BDE: Rebbetzin Rivka Kaluszyner, a”h

We are saddened to inform you of the passing of Rebbetzin Kaluszyner, a”h, a bridge to an extinct world of chassidus and mesirus nefesh in Russia of yore. She was 97 years of age, and resided in Lakewood in recent years. 

She was born in the year 1920, into the home of Reb Moshe and Sarah Ehrlich, in the quaint Russian town of David-Horodok, near Stolin, which was a stronghold of Stoliner chassidim. The Ehrlich home, which included her legendary brother, Reb Yom Tov Ehrlich, was permeated with the spirit and the fire of stolin—a fire that would never cease burning within her until her last days of her century of life. 

When the Nazis arrived in David-Horodok in the year 1941, the family escaped eastward, to Samarkand (those familiar with the music of her brother would recall the evocative and nostalgic nigunim that he composed recalling the memories of both Samarkand, as well as their hometown). 

While her father was niftar of Typhus in Samarkand, the family was fortunate to survive the war. She married Rav Shmuel Kaluszyner, a talmid of Baranovich and Novaradok, and they began married life in France. 

Arriving in America, Rav Shmuel joined the transplanted Novaradoker Yeshiva in Boro Park as a Marbitz Torah for many years. 

His entire life was Torah, and he was a masmid atzum, utilizing every moment for learning—with the undying support of his Rebbetzin. 

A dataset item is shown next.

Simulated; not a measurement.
{"formula": "Rb2PbNb2O7", "space_group": "Imm2", "property": "effective masses", "method": {"name": "r²SCAN without spin–orbit coupling or phonons, as the bare bands' conductivity masses, averaged over each edge's carriers at 300 K", "program": "The DFT code and BoltzTraP2 26.3.1", "known_error": "In our tests against HSE06 with spin–orbit coupling, r²SCAN's mean masses were 8% off for the electrons of 12 semiconductors and 13% off for the holes of nine, which were mostly too light."}, "notes": ["A carrier's mass is the harmonic mean over directions.", "The distance to the next band is the least at one k-point, among the states within 0.1 eV of the edge.", "Spin–orbit coupling on its heavy atoms can change the masses markedly.", "Values are capped at 50 mₑ. A heavier mass is only rough, and the interpolation's noise can make it far too light.", "Coordinates of k are in the reciprocal axes of the conventional cell.", "The remaining notes are on the crystal's structure and ground state.", "In a wide-gap oxide of Ti, V, Nb, Ta, Mo or W, the gap in r²SCAN is typically 0 to 15% below the measured edge of absorption, by our tests."], "values": {"electron_mass_mₑ": 1.5, "electron_masses_by_direction_mₑ": {"along c": 0.62, "along a": 2.5, "along b": "over 50"}, "electron_density_of_states_mass_mₑ": 3.8, "effective_density_of_conduction_states_at_300_K_per_cm3": 1.9e+20, "conduction_bottom_at": "zone-boundary point k = (0, 1, 0)", "distance_to_the_next_conduction_band_eV": 0.0, "hole_mass_mₑ": 1.9, "hole_masses_by_direction_mₑ": {"along c": 1.2, "along a": 1.3, "along b": "over 50"}, "hole_density_of_states_mass_mₑ": 3.3, "effective_density_of_valence_states_at_300_K_per_cm3": 1.5e+20, "valence_top_at": "zone-boundary point k = (0, 0.5, 0.5)", "distance_to_the_next_valence_band_eV": 0.36}, "structure": {"cell": {"a": 3.994, "b": 22.369, "c": 4.177}, "sites": [["Rb", "4d", 0, 0.1915, 0], ["Pb", "2a", 0, 0, 0.08], ["Nb", "4d", 0, 0.4055, 0.0221], ["O", "2b", 0, 0.5, 0.9311], ["O", "4d", 0, 0.0861, 0.4599], ["O", "4d", 0, 0.3239, 0.9789], ["O", "4d", 0, 0.4104, 0.4656]], "relaxed_in": "r²SCAN", "starting_structure": "a guess, made by putting other elements into another crystal's structure, and relaxing or resizing it with learned potentials"}, "ground_state": {"method": "r²SCAN", "program": "dft", "energy_above_hull_meV_per_atom": 0, "magnetic_order": "none"}, "notes_on_the_results": {"notes": ["Electrons, whose edge lies at the zone-boundary point k = (0, 1, 0): 0.62 mₑ along c, 2.52 along a and 360 along b, with a harmonic mean of 1.49. Their density-of-states mass, with all bands and valleys, is 3.80 mₑ. At the edge's own wavevector, the next band lies 0.05 eV higher. Among the states within 0.1 eV of the edge, that vertical distance falls to zero.", "Holes, whose edge lies at the zone-boundary point k = (0, 0.5, 0.5): 1.22 mₑ along c, 1.31 along a and 1400 along b, with a harmonic mean of 1.89. Their density-of-states mass, with all bands and valleys, is 3.28 mₑ. At the edge's own wavevector, the next band lies 0.51 eV lower. Among the states within 0.1 eV of the edge, that vertical distance falls to about 0.36 eV.", "The remaining notes are on the crystal's structure and ground state.", "The crystal's relaxation began in space group Cm with 12 atoms in the primitive cell, and ended within 0.03 Å of the higher symmetry of space group Imm2."]}, "run_times": {"this_property": ["r²SCAN single point with band energies, 5 runs (12 atoms, 60 k-points): from 13 s (bands at 320 k-points) to 28 s (bands at 100 k-points) on 16 vCPUs (Intel Xeon), summing to 92 s.", "r²SCAN single point with band energies (12 atoms, 60 k-points, bands at 1 k-point): 14 s on 4 vCPUs (Intel Xeon).", "BoltzTraP2, band interpolation and Boltzmann transport (12 atoms, 4 bands, 612 irreducible k-points): 6 s on 4 vCPUs (Intel Xeon).", "Together these used 26 vCPU-minutes."]}}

For her part, in addition to raising her family, she was an address for countless people who came to her door for her endless flow of chizuk and cheerfulness. Despite everything she had gone through, her ironclad emunah with which she was raised from the earliest age, inspired and strengthened Everyone who was fortunate to meet her. 

She penned a memoir of her wartime experiences, a harrowing tale of faith and survival, called “the Not Faraway Past.” 

Her constant smile and wise words were a balm to many broken souls… and so many friends and descendants. 

With the passing of her husband 20 years ago, she moved to Lakewood to be near her children. She was sharp and erudite until her last days and leaves behind and incredible legacy of descendants who are a credit to her family.